TUE 26 - 11 - 2024
 
Date: May 23, 2011
Source: The Daily Star
Bahrain upholds two death sentences in police killings

By Adam Schreck

 

DUBAI: A special appeals court in Bahrain upheld death sentences Sunday for two people convicted of killing policemen during anti-government demonstrations in March.
The case is part of a series of closed-door trials in the Gulf island nation that have been criticized by rights groups and others opposed to the wide-ranging emergency laws used to quell demonstrations against Bahrain’s monarchy.
Two other defendants who had been sentenced to death in the case had their sentences reduced to life in prison, according to the Gulf kingdom’s official state news agency.


Three other defendants in the same case previously received life sentences.
The appeals, like the trial before it, were heard in a special security court presided over by military and civil judges. It was set up under emergency laws implemented in March during a government crackdown on the Shiite-led protests.


The security court is separately trying 21 mostly Shiite opposition leaders and political activists accused of plotting against the state. It last week sentenced a prominent Shiite cleric and eight others to 20 years in prison for the alleged kidnapping of a police officer.
The U.N. High Commissioner for Human Rights and other rights advocates have expressed concern about the trials in Bahrain.


Nabeel Rajab, president of the Bahrain Center for Human Rights, is among those who have criticized the trials as politically motivated and lacking in transparency.
In a telephone interview Sunday, he said his house was attacked with tear gas as his family slept early the previous morning. Two tear gas canisters were shot through the windows of his home around 3:30 a.m. Saturday, and two others landed outside, he said.
Rajab blames state security forces for the attack. He said it is the second time tear gas has been hurled at his home in recent weeks. “We know it’s the government, because nobody [else] can have tear gas in this country,” he said. “This is another act of intimidation and pressure so I stop my work.”


The Bahraini government did not immediately respond to a request to comment on the allegations.
In the death penalty case, the Bahrain News Agency said the court upheld death sentences against Ali Abdullah Hassan al-Singace and Abdel-Aziz Abdel-Redha Ibrahim Hussein. It identified the defendants whose sentences were reduced as Qasim Hassan Mattar Ahmad and Saeed Abdul Jalil Saeed.
The military prosecutor presented evidence during the trial that the defendants killed the policemen intentionally by running them over with a car.
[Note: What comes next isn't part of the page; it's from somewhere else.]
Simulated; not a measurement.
{"formula": "Tl3Pb2NpSe6", "space_group": "C2/m", "property": "effective masses", "method": {"name": "r²SCAN+rVV10 without spin–orbit coupling or phonons, as the bare bands' conductivity masses, averaged over each edge's carriers at 300 K", "program": "The DFT code and BoltzTraP2 26.3.1", "known_error": "We have no test on magnets or on f bands, whose masses depend strongly on the functional."}, "notes": ["A carrier's mass is the harmonic mean over directions.", "The distance to the next band is the least at one k-point, among the states within 0.1 eV of the edge.", "The masses are averaged over magnetic domains.", "The moments are held in their order, which a real crystal may have lost at 300 K. Another order, even of nearly the same energy, can halve or double a heavy mass.", "In reality an actinide's 5f bands are much changed by spin–orbit coupling and by correlation, which are left out, so the figures for any edge that is made of them are only a rough guide.", "The remaining notes are on the crystal's structure and ground state.", "A partly filled 5f shell has several states in r²SCAN, and a calculation can end in one that is up to 0.1 eV per atom above the lowest, with another gap and another ranking of the magnetic orders.", "The ground state's moments on neptunium are the spins alone, without the orbital moments that spin–orbit coupling brings. The real moments on neptunium, and their order, may be quite different, or they may vanish.", "r²SCAN puts the filled 5f levels of neptunium too high and the empty ones too low, so the real gap may be much wider than r²SCAN's.", "r²SCAN+rVV10 can choose the wrong magnetic order, or give one to a crystal that really has none."], "caution": "The crystal's structure or ground state is in some doubt; see the notes after the results.", "structure": {"cell": {"a": 7.51, "b": 12.854, "c": 7.798, "beta": 108.42}, "sites": [["Tl", "2a", 0, 0, 0], ["Tl", "4g", 0, 0.3269, 0], ["Pb", "4h", 0, 0.1638, 0.5], ["Np", "2d", 0, 0.5, 0.5], ["Se", "4i", 0.2714, 0, 0.7259], ["Se", "8j", 0.2221, 0.3472, 0.7118]], "relaxed_in": "r²SCAN+rVV10", "starting_structure": "a calculated one from the Alexandria database"}, "values": {"electron_mass_mₑ": 1.7, "electron_masses_by_direction_mₑ": {"along b": 1.0, "at 10° from [101]": 1.6, "at 12° from [10−1]": 8.0}, "electron_density_of_states_mass_mₑ": 2.4, "effective_density_of_conduction_states_at_300_K_per_cm3": 9.5e+19, "distance_to_the_next_conduction_band_of_its_spin_eV": 0.06, "hole_mass_mₑ": 1.5, "hole_masses_by_direction_mₑ": {"at 18° from the normal to the bc plane": 1.2, "at 18° from c": 1.4, "along b": 2.4}, "hole_density_of_states_mass_mₑ": 3.4, "effective_density_of_valence_states_at_300_K_per_cm3": 1.6e+20, "distance_to_the_next_valence_band_of_its_spin_eV": 0.0}, "ground_state": {"method": "r²SCAN+rVV10", "program": "dft", "energy_above_hull_meV_per_atom": 21, "magnetic_order": "antiferromagnetic"}, "notes_on_the_results": {"notes": ["The magnetic cell is twice as large as the crystal's primitive cell. That folds the bands, so the next band can be the same one, brought from another wavevector.", "The remaining notes are on the crystal's structure and ground state.", "In its magnetic order, a distortion shifts atoms by up to 0.02 Å, which is averaged out in the structure that is given.", "The ground state's band edges weren't searched for again with spin–orbit coupling, so its gap with that may be too wide."]}, "run_times": {"this_property": ["r²SCAN+rVV10 single point with band energies, 6 runs (24 atoms, 75 k-points, spin-polarised): from 8.0 min (bands at 46 k-points) to 17 min (bands at 266 k-points) on 16 vCPUs (Intel Xeon), summing to 76 min.", "BoltzTraP2, band interpolation and Boltzmann transport (24 atoms, 18 bands, 589 irreducible k-points): 24 s on 4 vCPUs (AMD EPYC).", "Together these used 20 vCPU-hours."]}}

The case was the first related to this year’s unrest, which was inspired by uprisings in Tunisia and Egypt.


Bahraini state media last month aired government-produced videos that including clips of purported confessions of the policemen’s killings. They also included testimonials from alleged relatives of one of the slain policemen and a taxi driver killed in the unrest.
Capital punishment is extremely rare in Bahrain and is typically not applied to the country’s citizens. Last July, a Bangladeshi man was executed after being convicted of murder.